Yes, we can use batteries.  However, even now, 40 years later, our batteries are not very efficient.  (Don’t you recall that we gave several grants to battery manufacturers, just in the past two years, to help them develop better systems?).

We can even do what Dominion Power did for its Bath County power plant some 20 years ago. This plant has a conventional power system, along with two water reservoirs connected by a huge tunnel; the difference in height between the two reservoirs is 385 meters.  At night, when the demand is low, the conventional power plant pumps the water from the lower reservoir to the higher reservoir.  During the morning and afternoon peaks, the water is released from the higher reservoir through the turbines, thereby converting the potential energy (the water stored at higher elevations) to kinetic energy (and power).  This means the plant can use conventional fuel at a constant rate (the most efficient design) and  provide additional power when needed.  Obviously, this uses a lot of space.

Which is why folks at MIT are still looking for reversible physicochemical reactions.  And,  Dr.

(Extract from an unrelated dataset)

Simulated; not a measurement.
{"formula": "Cs2Ga2Sb2O7", "space_group": "P-3m1", "property": "electric field gradients and quadrupole couplings", "method": {"name": "r²SCAN", "program": "dft", "known_error": "In our tests on 74 crystals, 83 quadrupole couplings of various elements lay typically 10% from the measured ones, and within 25% four times in five, though small ones can be far off."}, "notes": ["The gradients are for atoms at rest. Vzz is the tensor's principal value of largest size. A coupling is the size of eQVzz/h, for the isotope's tabulated quadrupole moment Q (Stone, IAEA, INDC(NDS)-0833, 2021). A site's number counts its element's sites in the structure's order.", "Spin–orbit coupling is left out, which can move the gradients at and beside Sb. In our tests it moved some heavy elements' by next to nothing, and Bi's in Bi₂Se₃ by over half.", "The remaining notes are on the crystal's structure and ground state.", "The gap in r²SCAN is typically 20 to 30% too narrow, by our tests."], "values": {"sites": {"Cs": {"Vzz_1e21_V_per_m2": 4.08, "asymmetry": 0.0, "isotope": "133Cs", "quadrupole_coupling_size_MHz": 0.338, "highest_NQR_line_MHz": 0.072}, "Ga": {"Vzz_1e21_V_per_m2": -1.98, "asymmetry": 0.0, "isotope": "69Ga", "quadrupole_coupling_size_MHz": 8.2, "highest_NQR_line_MHz": 4.1}, "Sb": {"Vzz_1e21_V_per_m2": -32.5, "asymmetry": 0.0, "Vzz_axis": "along c", "isotope": "121Sb", "quadrupole_coupling_size_MHz": 426, "highest_NQR_line_MHz": 128}, "O1": {"Vzz_1e21_V_per_m2": 10.5, "asymmetry": 0.0, "isotope": "17O", "quadrupole_coupling_size_MHz": 6.53, "highest_NQR_line_MHz": 1.96}, "O2": {"Vzz_1e21_V_per_m2": 8.36, "asymmetry": 0.56, "isotope": "17O", "quadrupole_coupling_size_MHz": 5.17, "highest_NQR_line_MHz": 1.47}}}, "structure": {"cell": {"a": 5.815, "c": 9.099}, "sites": [["Cs", "2d", "1/3", "2/3", 0.4043], ["Ga", "2c", 0, 0, 0.1958], ["Sb", "2d", "1/3", "2/3", 0.8468], ["O", "1a", 0, 0, 0], ["O", "6i", 0.1711, 0.8289, 0.7281]], "relaxed_in": "r²SCAN", "starting_structure": "a calculated one, made by putting other elements into a structure from the Materials Project or the Crystallography Open Database and relaxing it with the learned potential PET-OMat"}, "ground_state": {"method": "r²SCAN", "program": "dft", "energy_above_hull_meV_per_atom": 0, "magnetic_order": "none"}, "notes_on_the_results": {"notes": ["By Löwdin's projections, Sb's p orbital along the axis of Vzz holds 0.91 electrons, and the two across it 0.53 each on average. These counts move charge from anions to cations, so they compare only between sites with like neighbours, and to about 0.03 electron. In our tests such counts followed large changes of a gradient, but not always those of about 10%."]}, "run_times": {"this_property": ["r²SCAN single point with electric field gradients (13 atoms, 196 k-points): 20 s on 4 vCPUs (Intel Xeon).", "r²SCAN single point (13 atoms, 196 k-points): 22 s on 4 vCPUs (Intel Xeon).", "Together these used 2.8 vCPU-minutes."]}}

Jeffrey Grossman (in conjunction with Lawrence Livermore Labs and UC Berkeley researchers) just published a study in Angewandte Chemie. A ruthenium based compound  (fulvalene diruthenium), in conjunction with carbon tetrachloride,  is able to absorb sunlight and change its morphology.  (It is stable up to 200 C or about 400 F.)  This shape change is stable and requires a catalyst to be reversed,  thereby releasing the stored energy.  Moreover, the shape change involves a metastable state, so there are two releases of energy.  Not surprisingly, this compound is very expensive.

But, assuming the cost can be reduced or a similar compound be found (that is cheaper), the compound could be placed in a pond, whereby it would change shape and store energy.  It could be pumped to a different location where the energy release could be harnessed.